Using the passage on crack propagation, explain what the maximum stress principle is used for and the condition under which the crack propagates.

READING PASSAGE.
%%

During the crack propagation, the elements relating to the crack path are enriched, as presented in Figure 1. The three terms on the right-hand side in Equation (1) are used with respect to different situations. The u_I is applicable to all the elements; the H(x)a_I is used for elements cut by the crack interior; and the ${\sum }_{\alpha =1}^4{F}_{\alpha }\left(x\right){\mathit{b}}_I^{\alpha }$ is only valid for elements cut by the crack tip. The jump function and asymptotic crack-tip function are presented as Equations (2) and (3), respectively,

$$H\left(x\right)=\left\{\begin{array}{ll}1& (\mathit{x}-{\mathit{x}}^{*})·\mathit{n}\ge 0\\ -1& \mathrm{otherwise}\end{array}\right.$$

(2)

$$F_{\alpha }\left(x\right)=\left[\sqrt{r}\sin \frac{\theta }{2}, \sqrt{r}\cos \frac{\theta }{2}, \sqrt{r}\sin \theta \sin \frac{\theta }{2}, \sqrt{r}\sin \theta \cos \frac{\theta }{2}\right]$$

(3)

where x, x* are the Gauss point and its closest foot point to the crack path; n is the unit outward-normal to the crack at x*; and (r, θ) is the polar coordinate system with the origin at the crack tip.

To define the crack initiation and propagation, the maximum stress principle is utilized, and the crack will propagate when the following equation is satisfied:

$$\left\{\frac{〈{\sigma }_{\max }〉}{{\sigma }_{\max }^0}\right\}=1$$

(4)

%%

AVAILABLE DATA.
%%

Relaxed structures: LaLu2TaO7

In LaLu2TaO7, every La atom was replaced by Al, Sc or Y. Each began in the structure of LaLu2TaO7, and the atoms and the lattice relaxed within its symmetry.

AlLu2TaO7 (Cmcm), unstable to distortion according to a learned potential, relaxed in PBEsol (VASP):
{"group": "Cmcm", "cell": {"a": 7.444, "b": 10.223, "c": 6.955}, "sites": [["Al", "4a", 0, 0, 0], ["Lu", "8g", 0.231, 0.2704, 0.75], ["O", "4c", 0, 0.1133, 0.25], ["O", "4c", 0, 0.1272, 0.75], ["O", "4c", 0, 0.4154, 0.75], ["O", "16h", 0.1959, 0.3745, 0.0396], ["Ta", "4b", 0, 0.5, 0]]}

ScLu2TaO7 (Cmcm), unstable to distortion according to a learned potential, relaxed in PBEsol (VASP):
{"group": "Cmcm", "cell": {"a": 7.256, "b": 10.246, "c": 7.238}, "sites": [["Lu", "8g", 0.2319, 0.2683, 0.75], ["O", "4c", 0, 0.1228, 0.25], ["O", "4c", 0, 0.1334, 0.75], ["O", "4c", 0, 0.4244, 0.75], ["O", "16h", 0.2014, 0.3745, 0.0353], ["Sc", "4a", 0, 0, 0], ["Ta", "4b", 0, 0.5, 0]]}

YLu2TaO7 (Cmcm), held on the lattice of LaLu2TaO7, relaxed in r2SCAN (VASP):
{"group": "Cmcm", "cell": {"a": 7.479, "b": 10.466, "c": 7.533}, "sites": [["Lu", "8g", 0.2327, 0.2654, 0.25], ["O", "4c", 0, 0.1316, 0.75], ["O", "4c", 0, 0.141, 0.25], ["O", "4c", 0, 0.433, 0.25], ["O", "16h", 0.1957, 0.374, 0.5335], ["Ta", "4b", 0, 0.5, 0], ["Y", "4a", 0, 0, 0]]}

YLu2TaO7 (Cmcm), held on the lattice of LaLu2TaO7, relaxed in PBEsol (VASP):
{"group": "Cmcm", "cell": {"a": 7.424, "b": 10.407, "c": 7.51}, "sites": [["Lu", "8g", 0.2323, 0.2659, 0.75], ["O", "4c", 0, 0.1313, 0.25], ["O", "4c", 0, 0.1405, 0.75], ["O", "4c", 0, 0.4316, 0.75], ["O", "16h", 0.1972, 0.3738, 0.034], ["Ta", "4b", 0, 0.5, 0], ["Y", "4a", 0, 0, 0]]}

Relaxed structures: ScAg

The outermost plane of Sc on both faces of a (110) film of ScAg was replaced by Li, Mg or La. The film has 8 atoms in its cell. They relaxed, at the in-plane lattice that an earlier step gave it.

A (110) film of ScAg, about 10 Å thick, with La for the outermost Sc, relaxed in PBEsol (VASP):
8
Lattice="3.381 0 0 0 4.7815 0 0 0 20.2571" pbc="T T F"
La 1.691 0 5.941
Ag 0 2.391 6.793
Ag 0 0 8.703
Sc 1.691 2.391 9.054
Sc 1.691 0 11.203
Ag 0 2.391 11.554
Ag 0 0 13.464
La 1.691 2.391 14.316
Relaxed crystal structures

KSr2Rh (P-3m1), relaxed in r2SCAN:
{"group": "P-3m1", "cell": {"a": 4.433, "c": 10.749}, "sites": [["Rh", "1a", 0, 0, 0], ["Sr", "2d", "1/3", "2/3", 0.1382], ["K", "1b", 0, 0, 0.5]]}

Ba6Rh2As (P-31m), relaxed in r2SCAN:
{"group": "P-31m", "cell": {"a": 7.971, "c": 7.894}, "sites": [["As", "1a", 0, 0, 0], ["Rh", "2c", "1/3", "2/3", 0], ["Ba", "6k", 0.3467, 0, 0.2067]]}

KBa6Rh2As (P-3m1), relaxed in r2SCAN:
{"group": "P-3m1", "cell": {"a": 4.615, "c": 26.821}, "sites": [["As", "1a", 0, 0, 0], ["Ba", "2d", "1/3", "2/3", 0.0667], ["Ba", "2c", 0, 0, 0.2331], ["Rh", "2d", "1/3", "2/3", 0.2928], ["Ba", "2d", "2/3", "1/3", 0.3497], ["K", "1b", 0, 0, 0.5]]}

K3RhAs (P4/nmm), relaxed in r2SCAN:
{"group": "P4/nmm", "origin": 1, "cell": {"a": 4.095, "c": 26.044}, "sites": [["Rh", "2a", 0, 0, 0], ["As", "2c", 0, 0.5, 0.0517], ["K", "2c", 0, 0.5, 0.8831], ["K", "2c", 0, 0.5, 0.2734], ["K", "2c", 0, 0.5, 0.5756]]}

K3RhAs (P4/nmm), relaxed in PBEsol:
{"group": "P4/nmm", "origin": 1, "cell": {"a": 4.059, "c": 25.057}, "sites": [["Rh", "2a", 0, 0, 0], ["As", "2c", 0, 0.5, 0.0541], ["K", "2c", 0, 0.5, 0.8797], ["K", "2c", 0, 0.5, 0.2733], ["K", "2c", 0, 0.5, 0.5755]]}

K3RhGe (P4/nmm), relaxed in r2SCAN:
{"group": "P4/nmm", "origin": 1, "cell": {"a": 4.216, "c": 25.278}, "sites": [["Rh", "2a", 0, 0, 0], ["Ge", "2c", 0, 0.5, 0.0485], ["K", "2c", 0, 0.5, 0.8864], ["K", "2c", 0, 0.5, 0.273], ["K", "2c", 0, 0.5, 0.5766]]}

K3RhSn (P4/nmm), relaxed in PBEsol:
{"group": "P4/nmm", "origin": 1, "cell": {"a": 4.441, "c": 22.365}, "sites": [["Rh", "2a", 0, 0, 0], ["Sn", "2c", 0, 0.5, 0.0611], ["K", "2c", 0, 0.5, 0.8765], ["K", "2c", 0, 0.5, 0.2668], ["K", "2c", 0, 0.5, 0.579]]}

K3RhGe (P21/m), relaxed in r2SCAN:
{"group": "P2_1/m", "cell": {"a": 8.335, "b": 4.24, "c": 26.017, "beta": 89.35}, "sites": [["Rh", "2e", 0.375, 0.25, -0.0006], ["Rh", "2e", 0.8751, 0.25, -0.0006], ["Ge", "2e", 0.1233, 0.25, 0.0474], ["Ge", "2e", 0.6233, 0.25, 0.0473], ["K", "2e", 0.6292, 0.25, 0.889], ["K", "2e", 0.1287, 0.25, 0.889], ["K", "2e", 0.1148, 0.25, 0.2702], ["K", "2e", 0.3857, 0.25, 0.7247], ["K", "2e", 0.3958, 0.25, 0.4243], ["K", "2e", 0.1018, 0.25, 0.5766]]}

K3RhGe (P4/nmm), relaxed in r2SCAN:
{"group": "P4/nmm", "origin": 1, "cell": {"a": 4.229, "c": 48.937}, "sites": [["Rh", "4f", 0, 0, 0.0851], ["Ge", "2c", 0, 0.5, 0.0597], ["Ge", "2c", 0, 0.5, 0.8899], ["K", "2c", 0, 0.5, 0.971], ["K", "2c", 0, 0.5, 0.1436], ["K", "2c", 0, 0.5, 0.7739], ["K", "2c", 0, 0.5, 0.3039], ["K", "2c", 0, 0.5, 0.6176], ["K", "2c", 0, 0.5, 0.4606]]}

%%

COMPLETED EXERCISE. The maximum stress principle is used to define crack initiation and propagation. The crack propagates when Equation (4) is satisfied, that is, when the ratio of ⟨σ_max⟩ to σ_max^0 equals 1.